ABOUT THIS EXERCISE: Print all of the data exactly.

INFORMATION PROVIDED:
crystal's gap in HSE06. The tests and other runs of ours that the methods' notes cite mostly used earlier builds of the programs."], "on r²SCAN": ["Aligned by the mean electrostatic potential, HSE06's valence-band top lies 0.43 eV below r²SCAN's, and its conduction-band bottom 0.13 eV above r²SCAN's, whose gap is 3.24 eV with the supercell's settings. Unless it is said below, a deep level stays put while those edges move, so its depth changes by that edge's shift.", "With r²SCAN, VASP also relaxed the states that are stable or nearly so in a larger supercell, of 315 atoms whose images lie 13.3 Å apart, and corrected them likewise. That changed their energies by −0.08 eV at +2, −0.03 eV at +1, −0.05 eV at 0, +0.04 eV at −1 and 0.00 eV at −2. The results include those changes, while the structures and the relaxation that follows a capture are the first cell's. Any other charge takes the change of the nearest one that was repeated. Counting from the valence-band top, the first cell alone gave (+2/0) at 2.31 eV; (0/−2) at 3.16 eV.", "The level (+2/0) takes more than one electron at once (negative U), and there the charge +1 lies 0.42 eV higher. The level (0/−2) takes more than one electron at once (negative U), and there the charge −1 lies 0.20 eV higher.", "At a charge of +2, it has 8 B at 2.00 to 2.19 Å and 2 C at 2.02 to 2.26 Å. At a charge of 0, it has 6 B at 1.93 to 2.25 Å and 2 C at 2.00 to 2.03 Å, and one C atom has moved 0.8 Å off its site. At a charge of −2, it has 6 B at 1.95 to 2.37 Å and 2 C at 1.98 to 2.09 Å, and one C atom has moved 1.0 Å off its site.", "At a charge of 0 the defect can capture a hole from the valence-band top, which frees 1.91 eV. The atoms then rearrange, by 23.9 amu^½ Å in mass-weighted distance, and give 1.02 eV to phonons, so the emission peaks at 0.89 eV. Of that relaxation, 0.07 eV is the correction for the cell's size, mostly for the ions' polarisation beyond it. The motion and its forces are only those within the cell. An atom moves by 1.5 Å or more, even to the nearest copy of the final structure. By the forces that set off that motion, the phonons' mean energy is 53 meV, and so the Huang–Rhys factor is 19. That makes the band 0.54 eV wide at half its height in the cold, and 0.62 eV at 300 K. The two states' parabolas cross 0.20 eV up, which is the classical barrier to capture without light. Any error in HSE06's gap passes into these energies. This capture is at the level (+1/0), 1.91 eV above the valence-band top and 1.89 eV below the conduction-band bottom. That isn't among the levels above, since the state at a charge of +1 misses being stable by 0.42 eV where it comes nearest. In that state, with one unpaired electron and 48% of the atoms' spin on one B and one Zn, it has 9 B at 1.98 to 2.24 Å and 2 C at 2.01 to 2.37 Å. One pair of parabolas doesn't describe so long a move, so the phonons' energy, the Huang–Rhys factor and the barrier can't be trusted. In our tests of an earlier version of this method in GaN, emission peaks were 0.15 to 0.9 eV too low, or 4 to 26% of its gap.", "With the Fermi level at the valence-band top, the formation energy is 21.51 eV at a charge of −4. By these runs that charge is never stable, and in a larger cell the defect may not keep it.", "The size correction reaches 1.6 eV in the first supercell, so the energy at a charge of −3 is less sure. HSE06 often makes so wide a gap too narrow, by a few tenths of an eV or, in the widest, by over 2 eV, so levels may lie further from one edge or both than is given, and one just inside the true gap may be missed. The edges' error also passes into the formation energies of charged states, and of those with a shallow or localised carrier.", "The chemical potentials rest on energies at 0 K in r²SCAN, by our DFT code, of the elements, the host and any competing phases, each relaxed within its symmetry and searched for lower magnetic states in small cells. Those phases were picked from lists of known and predicted crystals by earlier calculations and learned potentials' estimates, so one may have been missed. Unmeasured cells that seem to be only the host with a little of the guest weren't counted."], "on HSE06": ["Our DFT code then relaxed the perfect cell and seven of the defect's structures in HSE06, on the same lattice. The perfect cell's atoms hardly moved. The valence-band top is the perfect cell's highest level, moved by HSE06's step from its k-point to the true top, and the gap of 3.8 eV is HSE06's by our DFT code.", "At each structure's end our DFT code searched for a lower electronic state, with the net spin free. The atoms were held in that search, so it can miss a state that is lower only once they have moved. For the states that count it found none more than 0.03 eV lower.", "With r²SCAN, VASP also relaxed the states that are stable or nearly so in a larger supercell, of 315 atoms whose images lie 13.3 Å apart, and corrected 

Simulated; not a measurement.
{"formula": "VPdAu", "space_group": "I4mm", "property": "Bader charges", "method": {"name": "r²SCAN, with Bader's analysis of the density", "program": "our DFT code", "known_error": "In our tests on over 100 crystals, our DFT code's and VASP's mean charges of an element differed by 0.01 e in the median, and by about 0.3 e at most, in perchlorates, where our DFT code's match a calculation with all the electrons."}, "notes": ["A Bader charge is not an oxidation state: in a salt it's usually smaller, and in an alloy it also counts how the atoms share the space.", "Our own script averages the atoms' charges, and gives any maximum of the density on a bond between two like atoms of a non-metal or metalloid to those atoms.", "Electrons between the atoms, as in an electride, count as an atom's unless the density has a maximum there.", "The values leave out spin–orbit coupling.", "The remaining notes are on the crystal's structure and ground state.", "r²SCAN can give a metal moments that are too large, or that the real one lacks, and can choose the wrong order.", "r²SCAN's large moments on V made several metals' volumes over 5% too large in our tests."], "caution": "The crystal's structure or ground state is in some doubt; see the notes after the results.", "structure": {"cell": {"a": 2.827, "c": 11.675}, "sites": [["V", "2a", 0, 0, 0], ["Pd", "2a", 0, 0, 0.3463], ["Au", "2a", 0, 0, 0.6663]], "relaxed_in": "r²SCAN", "starting_structure": "a calculated one from the Alexandria database"}, "values": {"mean_charges_e": {"V": 1.09, "Pd": -0.52, "Au": -0.56}, "mean_basin_volumes_Å3": {"V": 10.7, "Pd": 17.0, "Au": 18.9}}, "ground_state": {"method": "r²SCAN", "program": "our DFT code", "energy_above_hull_meV_per_atom": 25, "magnetic_order": "antiferromagnetic"}, "notes_on_the_results": {"notes": ["The remaining notes are on the crystal's structure and ground state.", "The crystal lies 25 meV per atom above another structure of this formula, one from Alexandria in space group C2/c.", "In its magnetic order, a distortion strains the crystal by up to 0.3%, which is averaged out in the structure that is given."]}, "run_times": {"this_property": ["Our DFT code, r²SCAN single point with Bader charges (6 atoms, 900 k-points, spin-polarised): 80 s on 4 vCPUs (AMD EPYC)."]}}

the best at each charge that the defect held. A relaxation stops, often at its first step in the second functional, once it is predicted to gain under 4 meV more in the first or 8 meV in the second, and that gain is counted. One that runs out of steps may have up to 50 meV left. The size correction (after Kumagai and Oba) uses a static permittivity of 7.4 to 14.9 by axis. Of the structures in PBEsol, 28 began from random distortions on the reported site, at charges of 0, −1 and −2, and seven of these came to no usable end. Where PBEsol left other forms near the best there, the lowest few were relaxed in r²SCAN+rVV10 too. That stage found no clearly lower state that is counted. Each of two sites of As had its own search through the charges. The numbers here are for the site As2, on which the defect costs least in r²SCAN+rVV10, to within 0.05 eV, at a charge of 0.", "No run was made at a positive charge, since the search stops where PBEsol shows no level of the defect's own for more holes, so such a state isn't ruled out. That near the conduction-band bottom, and at so high a charge, (0/−2) may not lie in the gap at all, given the error of the correction for the cell's size. Not every starting structure settled in the search for a distortion that traps a hole at a charge of −2, so a lower state at a charge of −1 may have been missed.", "The levels on the other site are only for information, and are from r²SCAN+rVV10's energies in the first supercell, counted from HSE06's valence-band top. On As1 it costs 0.30 eV more in mid-gap, and has (0/−1) at 1.58 eV; (−1/−2) at 1.78 eV.", "Only the nearest neighbours are listed, so longer bonds may be left out.", "An element's sites are numbered in the order in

RESULT:
crystal's gap in HSE06. The tests and other runs of ours that the methods' notes cite mostly used earlier builds of the programs."], "on r²SCAN": ["Aligned by the mean electrostatic potential, HSE06's valence-band top lies 0.43 eV below r²SCAN's, and its conduction-band bottom 0.13 eV above r²SCAN's, whose gap is 3.24 eV with the supercell's settings. Unless it is said below, a deep level stays put while those edges move, so its depth changes by that edge's shift.", "With r²SCAN, VASP also relaxed the states that are stable or nearly so in a larger supercell, of 315 atoms whose images lie 13.3 Å apart, and corrected them likewise. That changed their energies by −0.08 eV at +2, −0.03 eV at +1, −0.05 eV at 0, +0.04 eV at −1 and 0.00 eV at −2. The results include those changes, while the structures and the relaxation that follows a capture are the first cell's. Any other charge takes the change of the nearest one that was repeated. Counting from the valence-band top, the first cell alone gave (+2/0) at 2.31 eV; (0/−2) at 3.16 eV.", "The level (+2/0) takes more than one electron at once (negative U), and there the charge +1 lies 0.42 eV higher. The level (0/−2) takes more than one electron at once (negative U), and there the charge −1 lies 0.20 eV higher.", "At a charge of +2, it has 8 B at 2.00 to 2.19 Å and 2 C at 2.02 to 2.26 Å. At a charge of 0, it has 6 B at 1.93 to 2.25 Å and 2 C at 2.00 to 2.03 Å, and one C atom has moved 0.8 Å off its site. At a charge of −2, it has 6 B at 1.95 to 2.37 Å and 2 C at 1.98 to 2.09 Å, and one C atom has moved 1.0 Å off its site.", "At a charge of 0 the defect can capture a hole from the valence-band top, which frees 1.91 eV. The atoms then rearrange, by 23.9 amu^½ Å in mass-weighted distance, and give 1.02 eV to phonons, so the emission peaks at 0.89 eV. Of that relaxation, 0.07 eV is the correction for the cell's size, mostly for the ions' polarisation beyond it. The motion and its forces are only those within the cell. An atom moves by 1.5 Å or more, even to the nearest copy of the final structure. By the forces that set off that motion, the phonons' mean energy is 53 meV, and so the Huang–Rhys factor is 19. That makes the band 0.54 eV wide at half its height in the cold, and 0.62 eV at 300 K. The two states' parabolas cross 0.20 eV up, which is the classical barrier to capture without light. Any error in HSE06's gap passes into these energies. This capture is at the level (+1/0), 1.91 eV above the valence-band top and 1.89 eV below the conduction-band bottom. That isn't among the levels above, since the state at a charge of +1 misses being stable by 0.42 eV where it comes nearest. In that state, with one unpaired electron and 48% of the atoms' spin on one B and one Zn, it has 9 B at 1.98 to 2.24 Å and 2 C at 2.01 to 2.37 Å. One pair of parabolas doesn't describe so long a move, so the phonons' energy, the Huang–Rhys factor and the barrier can't be trusted. In our tests of an earlier version of this method in GaN, emission peaks were 0.15 to 0.9 eV too low, or 4 to 26% of its gap.", "With the Fermi level at the valence-band top, the formation energy is 21.51 eV at a charge of −4. By these runs that charge is never stable, and in a larger cell the defect may not keep it.", "The size correction reaches 1.6 eV in the first supercell, so the energy at a charge of −3 is less sure. HSE06 often makes so wide a gap too narrow, by a few tenths of an eV or, in the widest, by over 2 eV, so levels may lie further from one edge or both than is given, and one just inside the true gap may be missed. The edges' error also passes into the formation energies of charged states, and of those with a shallow or localised carrier.", "The chemical potentials rest on energies at 0 K in r²SCAN, by our DFT code, of the elements, the host and any competing phases, each relaxed within its symmetry and searched for lower magnetic states in small cells. Those phases were picked from lists of known and predicted crystals by earlier calculations and learned potentials' estimates, so one may have been missed. Unmeasured cells that seem to be only the host with a little of the guest weren't counted."], "on HSE06": ["Our DFT code then relaxed the perfect cell and seven of the defect's structures in HSE06, on the same lattice. The perfect cell's atoms hardly moved. The valence-band top is the perfect cell's highest level, moved by HSE06's step from its k-point to the true top, and the gap of 3.8 eV is HSE06's by our DFT code.", "At each structure's end our DFT code searched for a lower electronic state, with the net spin free. The atoms were held in that search, so it can miss a state that is lower only once they have moved. For the states that count it found none more than 0.03 eV lower.", "With r²SCAN, VASP also relaxed the states that are stable or nearly so in a larger supercell, of 315 atoms whose images lie 13.3 Å apart, and corrected 

Simulated; not a measurement.
{"formula": "VPdAu", "space_group": "I4mm", "property": "Bader charges", "method": {"name": "r²SCAN, with Bader's analysis of the density", "program": "our DFT code", "known_error": "In our tests on over 100 crystals, our DFT code's and VASP's mean charges of an element differed by 0.01 e in the median, and by about 0.3 e at most, in perchlorates, where our DFT code's match a calculation with all the electrons."}, "notes": ["A Bader charge is not an oxidation state: in a salt it's usually smaller, and in an alloy it also counts how the atoms share the space.", "Our own script averages the atoms' charges, and gives any maximum of the density on a bond between two like atoms of a non-metal or metalloid to those atoms.", "Electrons between the atoms, as in an electride, count as an atom's unless the density has a maximum there.", "The values leave out spin–orbit coupling.", "The remaining notes are on the crystal's structure and ground state.", "r²SCAN can give a metal moments that are too large, or that the real one lacks, and can choose the wrong order.", "r²SCAN's large moments on V made several metals' volumes over 5% too large in our tests."], "caution": "The crystal's structure or ground state is in some doubt; see the notes after the results.", "structure": {"cell": {"a": 2.827, "c": 11.675}, "sites": [["V", "2a", 0, 0, 0], ["Pd", "2a", 0, 0, 0.3463], ["Au", "2a", 0, 0, 0.6663]], "relaxed_in": "r²SCAN", "starting_structure": "a calculated one from the Alexandria database"}, "values": {"mean_charges_e": {"V": 1.09, "Pd": -0.52, "Au": -0.56}, "mean_basin_volumes_Å3": {"V": 10.7, "Pd": 17.0, "Au": 18.9}}, "ground_state": {"method": "r²SCAN", "program": "our DFT code", "energy_above_hull_meV_per_atom": 25, "magnetic_order": "antiferromagnetic"}, "notes_on_the_results": {"notes": ["The remaining notes are on the crystal's structure and ground state.", "The crystal lies 25 meV per atom above another structure of this formula, one from Alexandria in space group C2/c.", "In its magnetic order, a distortion strains the crystal by up to 0.3%, which is averaged out in the structure that is given."]}, "run_times": {"this_property": ["Our DFT code, r²SCAN single point with Bader charges (6 atoms, 900 k-points, spin-polarised): 80 s on 4 vCPUs (AMD EPYC)."]}}

the best at each charge that the defect held. A relaxation stops, often at its first step in the second functional, once it is predicted to gain under 4 meV more in the first or 8 meV in the second, and that gain is counted. One that runs out of steps may have up to 50 meV left. The size correction (after Kumagai and Oba) uses a static permittivity of 7.4 to 14.9 by axis. Of the structures in PBEsol, 28 began from random distortions on the reported site, at charges of 0, −1 and −2, and seven of these came to no usable end. Where PBEsol left other forms near the best there, the lowest few were relaxed in r²SCAN+rVV10 too. That stage found no clearly lower state that is counted. Each of two sites of As had its own search through the charges. The numbers here are for the site As2, on which the defect costs least in r²SCAN+rVV10, to within 0.05 eV, at a charge of 0.", "No run was made at a positive charge, since the search stops where PBEsol shows no level of the defect's own for more holes, so such a state isn't ruled out. That near the conduction-band bottom, and at so high a charge, (0/−2) may not lie in the gap at all, given the error of the correction for the cell's size. Not every starting structure settled in the search for a distortion that traps a hole at a charge of −2, so a lower state at a charge of −1 may have been missed.", "The levels on the other site are only for information, and are from r²SCAN+rVV10's energies in the first supercell, counted from HSE06's valence-band top. On As1 it costs 0.30 eV more in mid-gap, and has (0/−1) at 1.58 eV; (−1/−2) at 1.78 eV.", "Only the nearest neighbours are listed, so longer bonds may be left out.", "An element's sites are numbered in the order in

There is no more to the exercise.